Some have questioned the technical feasibility for the Oruc Reis vessel to conduct seismic research in the presence of a Turkish naval fleet whose ships could impact sensor data. Yet analysts tracking developments say ongoing activities are designed to draw Greek officials back into negotiations with Ankara.
“What we are likely to see is some actions of escalation on both sides to essentially defend their own positions,” Sinan Ulgen, chairman of the Istanbul-based think tank Center for Economic and Foreign Policy Studies, told Al-Monitor. “But after a few days of escalation and a lot of political rhetoric, we’ll go back to where we were before” — to the possibility of renewed negotiations.
Turkish officials have claimed gas exploration activities are in part to defend Turkey’s maritime claims articulated in the Blue Homeland doctrine, or Mavi Vatan, which sets an ideological framework where Turkey should have greater control of regional waters. Though Cavusoglu also said Tuesday that the actions were taken to defend the resource rights of both Turkey and Turkish Cypriots, who have been in stalled talks with officials in the Republic of Cyprus over gas development projects south of the island.

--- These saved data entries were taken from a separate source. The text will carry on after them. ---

ML-r2SCAN with HSE06 band edges predicts that Li at the Mg position (Li$_{\mathrm{Mg}}$) in cubic magnesium selenide in #225 (growth conditions most conducive to defect formation) (remark: further charges may be stable) has a defect formation energy at mid-gap of -0.27 eV.

an ML model of the study of a defect (r2SCAN, against HSE06's band edges) gives Mg at the B position (Mg$_{\mathrm{B}}$) in rhombohedral B$_4$BeN$_4$O in #160 (remark: further charges may be stable) a defect formation energy at mid-gap under the most favorable growth conditions of 1.91 eV.

ML-r2SCAN with HSE06 band edges gives Bi at the Se position (Bi$_{\mathrm{Se}}$) in hexagonal zinc selenide in #186 (growth conditions most conducive to defect formation) (remark: further charges may be stable) a defect formation energy at mid-gap of 1.61 eV.

ML-r2SCAN with HSE06 band edges predicts that a vacancy on the Be sublattice (V$_{\mathrm{Be}}$) in monoclinic beryllium fluoride in #12 (growth conditions most conducive to defect formation) (remark: further charges may be stable) has a defect formation energy at mid-gap of 0.46 eV.

ML-r2SCAN with HSE06 band edges gives a vacancy on the S sublattice (V$_{\mathrm{S}}$) in tetragonal Cu$_2$GaInS$_4$ in #121 (growth conditions most conducive to defect formation) (remark: further charges may be stable) a defect formation energy at mid-gap of 1.38 eV.

ML-r2SCAN with HSE06 band edges predicts that a vacancy on the O sublattice (V$_{\mathrm{O}}$) in monoclinic Cs$_5$InMo$_4$O$_{16}$ in #15 (growth conditions most conducive to defect formation) (remark: further charges may be stable) has a defect formation energy at mid-gap of 0.51 eV.

ML-r2SCAN with HSE06 band edges gives a La-on-Al antisite (La$_{\mathrm{Al}}$) in monoclinic Al$_2$La$_4$O$_9$ in #14 (growth conditions most conducive to defect formation) (remark: further charges may be stable) a defect formation energy at mid-gap of 1.90 eV.

an ML model of the study of a defect (r2SCAN, against HSE06's band edges, with one trapped carrier's self-interaction removed) predicts that interstitial P in Lu8Zn3CdS4O12 in P-1 (remark: further charges may be stable) has a defect formation energy at mid-gap under the most favorable growth conditions of 3.86 eV.

ML-r2SCAN with HSE06 band edges gives Ca vacancy in SrCa4O5 in I4/m (in the growth that favours it most) (remark: further charges may be stable) a defect formation energy at mid-gap of 0.29 eV.

ML-r2SCAN with HSE06 band edges predicts that As at the P position (As$_{\mathrm{P}}$) in orthorhombic CsP$_2$ in #33 (growth conditions most conducive to defect formation) (remark: further charges may be stable) has a defect formation energy at mid-gap of -0.02 eV.

ML-r2SCAN with HSE06 band edges gives Al at the Te position (Al$_{\mathrm{Te}}$) in cubic AsCrTe in #198 (growth conditions most conducive to defect formation) (remark: further charges may be stable) a defect formation energy at mid-gap of 1.76 eV.

an ML model of the study of a defect (r2SCAN+rVV10, against HSE06's band edges) gives a H interstitial (H$_{\mathrm{i}}$) in orthorhombic I$_5$Nd$_3$Se$_2$ in #62 (remark: further charges may be stable) a defect formation energy at mid-gap under the most favorable growth conditions of 1.76 eV.

an ML model of the study of a defect (r2SCAN, against HSE06's band edges) predicts that Cl at the S position (Cl$_{\mathrm{S}}$) in tetragonal Al$_2$Ba$_2$PdS$_{12}$Sn$_3$ in #140 (remark: further charges may be stable) has a defect formation energy at mid-gap under the most favorable growth conditions of 0.81 eV.

an ML model of the study of a defect (r2SCAN, against HSE06's band edges) gives Ti on Ga's site in GaAlSb2 in R3m (remark: further charges may be stable) a defect formation energy at mid-gap under the most favorable growth conditions of 1.84 eV.

an ML model of the study of a defect (r2SCAN, against HSE06's band edges) predicts that Zr on Al's site in Al7BN8 in Cm (remark: further charges may be stable) has a defect formation energy at mid-gap under the most favorable growth conditions of 1.13 eV.

ML-r2SCAN+rVV10 with HSE06 band edges gives F on Se's site in SiSeS in P21/c (in the growth that favours it most) (remark: further charges may be stable) a defect formation energy at mid-gap of 1.76 eV.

While such rhetoric likely boosts domestic support for Ankara’s eastern Mediterranean policies, Ulgen said the “hard power tactics” could complicate future negotiations and restrict the menu of face-saving measures available to officials in Ankara and Athens.
“The risk is Turkey becoming hostage to its own rhetoric and not being able to budge in the negotiations,” Ulgen said. “If there’s going to be a solution to the [eastern Mediterranean issue], both Greece and Turkey will have to concede in their original maximalist positions.”
Still, Tanchum cited shared economic and transportation interests between the neighboring states as a likely incentive for both sides to de-escalate tensions in the near future.
“Eighty-seven percent of Turkey’s trade passes through its maritime ports, and most of that trade passes through the eastern Mediterranean,” Tanchum said. “On the other hand, Greece has the largest commercial fleet in the world … so both countries have a strong incentive for a peaceful stable maritime domain in the eastern Mediterranean.”